23. The apparatus of claim 22 wherein the first single command and the second single command are received from outside the application-specific integrated circuit.
24. The apparatus of claim 16 wherein the first sum-of-products engine receives its input from a memory read, and wherein the second sum-of-products engine receives its input from the same memory read.
25. A method for use with a storage adapter, the method comprising the steps of:
reading N inputs from memory, N being at least one, and for each of the N inputs read from memory:
performing a part of a first redundancy calculation with respect to the each of the N inputs read from memory, the part of the first redundancy calculation comprising performing a finite-field multiply with respect to a respective constant, and XORing the finite-field product with any previous part of the first redundancy calculation;
performing a part of a second redundancy calculation with respect to the each of the N inputs read from memory, the part of the second redundancy calculation comprising performing a finite-field multiply with respect to a respective constant, and XORing the finite-field product with any previous part of the second redundancy calculation;
repeating the reading step, the performing-a-part-of-a-first-redundancy-calculation step, and the performing-a-part-of-a-second-redundancy-calculation step, until all of the N reads have been done and the first and second redundancy calculations have been completed; and
writing a result of the first redundancy calculation to memory;
writing a result of the second redundancy calculation to memory;
whereby the total number of memory reads and writes is only N+2.
26. A method for use with a storage adapter, the method comprising the steps of:
reading N inputs from memory, N being at least one, and for each of the N inputs read from memory:
performing a part of a first redundancy calculation with respect to the each of the N inputs read from memory, the part of the first redundancy calculation comprising performing a finite-field multiply with respect to a respective constant, and XORing the finite-field product with any previous part of the first redundancy calculation;
performing a part of a second redundancy calculation with respect to the each of the N inputs read from memory, the part of the second redundancy calculation comprising performing a finite-field multiply with respect to a respective constant, and XORing the finite-field product with any previous part of the second redundancy calculation;
repeating the reading step, the performing-a-part-of-a-first-redundancy-calculation step, and the performing-a-part-of-a-second-redundancy-calculation step, until all of the N reads have been done and the first and second redundancy calculations have been completed; and
writing a result of the first redundancy calculation to memory;
writing a result of the second redundancy calculation to memory;
the first and second redundancy calculations performed in parallel.
27. A method for use with a storage adapter, the method comprising the steps of:
reading N inputs from memory, N being at least one, and for each of the N inputs read from memory:
performing a part of a first redundancy calculation with respect to the each of the N inputs read from memory, the part of the first redundancy calculation comprising performing a finite-field multiply with respect to a respective constant, and XORing the finite-field product with any previous part of the first redundancy calculation;
performing a part of a second redundancy calculation with respect to the each of the N inputs read from memory, the part of the second redundancy calculation comprising performing a finite-field multiply with respect to a respective constant, and XORing the finite-field product with any previous part of the second redundancy calculation;
repeating the reading step, the performing-a-part-of-a-first-redundancy-calculation step, and the performing-a-part-of-a-second-redundancy-calculation step, until all of the N reads have been done and the first and second redundancy calculations have been completed; and
writing a result of the first redundancy calculation to memory;
writing a result of the second redundancy calculation to memory;
wherein the finite-field multiplications of the first redundancy calculation, the XORing of the first redundancy calculation, and storage of partial results of the first redundancy calculation, and the the finite-field multiplications of the first redundancy calculation, the XORing of the first redundancy calculation, and storage of partial results of the first redundancy calculation, are all performed within a single application-specific integrated circuit.
Description
CROSS-REFERENCE TO RELATED APPLICATIONS

This application is a continuation of US application number PCT/IB2005/053252, filed Oct. 3, 2005, designating the United States, which application is incorporated herein by reference for all purposes.
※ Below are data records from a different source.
These calculated values have been blurred a little, so none is exact

According to approximate HSE06, the N_O–Al_Si center in quartz (silica) (P3221) has a pair binding energy (Al_Si^× + N_O^• -> (Al_Si–N_O)^•, positive if bound) of 1.97 eV.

About these data: all values are estimated by a machine-learned model of the named method and are neither calculated nor measured. Some random noise has been added.

Method: ML-r2SCAN; property: work of separation after relaxation; structure: an overlayer of Li(110) on rock salt-type HfC(110) with 9.3e14 atoms/cm² of Zr at the buried interface (remark: not checked against measurements); value: 1.80 J/m².
Within ML-r2SCAN+rVV10, the work of separation (relaxed, with the impurity staying on whichever surface gives the lower energy) for the Pb(001)-on-Ti-ended 211 MAX-type Ti2AlC(0001) interface carrying Mg at 13.5 atoms per nm² (remark: this method has passed no lab check, and failed one on pairs that react) comes to about 1.5 J/m².
If you need the relaxed work of separation for the Na(110)-on-N-ended TaN(11-21) (ε-TaN structure) interface carrying B at a dose of 9.5e14 cm^-2 (remark: this method has passed no lab check, and failed one on pairs that react), ML-r2SCAN+rVV10 gives 1.8 J/m².
The predicted relaxed work of separation for the Mo(110)/HfO2(101) (tetragonal zirconia structure) boundary decorated with Zr at a coverage of 0.89 ML (remark: this method failed a lab check: a work of adhesion's change between two substrates), using ML-r2SCAN+rVV10, is 2.2 J/m2.
System: Sn(100)/Co-ended FeSi-type CoSi(111) with 3.8 atoms/nm² of O between film and substrate (remark: not checked against measurements); functional: ML-r2SCAN; work of adhesion (energy per area to part the interface into relaxed surfaces, leaving the impurity where the energy is lower): 1.0 J/m².
We consider an interface holding an amount of N equivalent to 1/3 ML between Co(0001) and rock salt-type TiC(110) (remark: not checked against measurements), for which the ML-r2SCAN separation energy per unit area (after relaxation, impurity kept on the side that minimizes the energy) is 4.1 J/m2.
Based on ML-r2SCAN+rVV10, the film-substrate work of separation (including relaxation, with the impurity remaining on the surface where it is more stable) for Ta(110)/tetragonal zirconia-type ZrO2(101) with C at 3/4 monolayer coverage between film and substrate (remark: this method failed a lab check: a work of adhesion's change between two substrates) is estimated at about 0.4 J/m2.
In ML-r2SCAN, the relaxed separation work associated with Pd(111) on ZnWO4(010) (wolframite structure) with Si at 5.8 atoms per nm² where the two meet (remark: not checked against measurements) is 0.4 J/m2.
When Zr(0001) on A-type sesquioxide-type La2O3(0001) with C at a coverage of 0.67 ML where the two meet (remark: not checked against measurements) is treated with ML-r2SCAN, the work of separation after relaxation is about 1.5 J/m2.
ML-r2SCAN+rVV10 | Au(111) on Re-ended rhenium diboride-type ReB2(0001) with F at 0.86 monolayer coverage trapped beneath the film (remark: this method has passed no lab check, and failed one on pairs that react) | relaxed separation work | 0.34 J/m2
When the Cu3Au(111)/rutile-type IrO2(101) interface after the addition of 1/2 ML of Mg (remark: this method has passed no lab check, and failed one on pairs that react) is treated with ML-r2SCAN+rVV10, the work of separation (relaxed, with the impurity staying on whichever surface gives the lower energy) is 1.4 J/m2.
Question: For Pt(111) on Pt-ended delafossite-type PtCoO2(0001) with F at a dose of 4.2e14 cm^-2 between them (remark: not checked against measurements), what is the work of separation after relaxation in ML-r2SCAN? Answer: 2.0 J/m2.
This section concerns V(110)/TiO2(100) (rutile structure) with 11.1 atoms/nm² of Cl between film and substrate (remark: not checked against measurements), whose work of separation (relaxed separated slabs minus the joined interface, per unit area, with the impurity on its preferred side) in ML-r2SCAN is 0.4 J/m².
With the ML-r2SCAN+rVV10 functional, the interfacial work of separation (both surfaces relaxed, impurity retained by the one that binds it more strongly) for Pd(001) in contact with CdF2(111) (fluorite structure) across an interface containing N at an areal density of 6.4 nm^-2 (remark: this method failed a lab check: a work of adhesion's change between two substrates) works out to 0.80 J/m2.
Estimated by a model fitted to DFT

## rutile TiO2 [P42/mnm], Mg_Ti-Li_i pair
ML-HSE06 results
defect-pair binding energy for Mg_Ti(0) + Li_i(+1) → Mg_Ti–Li_i(+1): 0.24 eV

Surrogate-model predictions

Q: What does surrogate DFT-HSE06 give for Mo on Ga's site next to Na on Ga's site in zinc-blende GaAs (F-43m) (remark: shallow levels aren't counted)?
A: The (-2/-1) defect level above the top of the valence band is 1.28 eV.

Q: What does ML-estimated DFT-HSE06 give for Li on Si's site next to Te on Si's site in diamond cubic Si (Fd-3m) (remark: shallow levels aren't counted)?
A: The (-1/0) defect level above the top of the valence band is 1.04 eV.

Q: What does surrogate DFT-HSE06 give for Ga-site Sn paired with Ga-site Na (Sn_Ga–Na_Ga) in monoclinic Ga2O3 (remark: shallow levels aren't counted)?
A: The (0/+1) defect level above the top of the valence band is 0.82 eV.

Q: What does surrogate DFT-HSE06 give for the Be interstitial paired with Al-site Y (Be_i–Y_Al) in α-Al2O3 (remark: shallow levels aren't counted)?
A: The (0/+2) defect level above the top of the valence band is 5.77 eV.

International application number PCT/IB2005/053252 claims priority from U.S. application No. 60/595,680 filed Jul. 27, 2005, which application is also incorporated herein by reference for all purposes.

BACKGROUND OF THE INVENTION

There are many flavors or levels of RAID (redundant array of inexpensive disks). RAID 1, for example, provides two drives, each a mirror of the other. If one drive fails, the other drive continues to provide good data. In a two-drive RAID-1 system, loss of one drive gives rise to a very sensitive situation, in that loss of the other drive would be catastrophic. Thus when one drive fails it is extremely important to replace the failed drive as soon as possible.

RAID 0 separates data into two or more “stripes”, spread out over two or more drives. This permits better performance in the nature of faster retrieval of data from the system, but does not provide any redundancy.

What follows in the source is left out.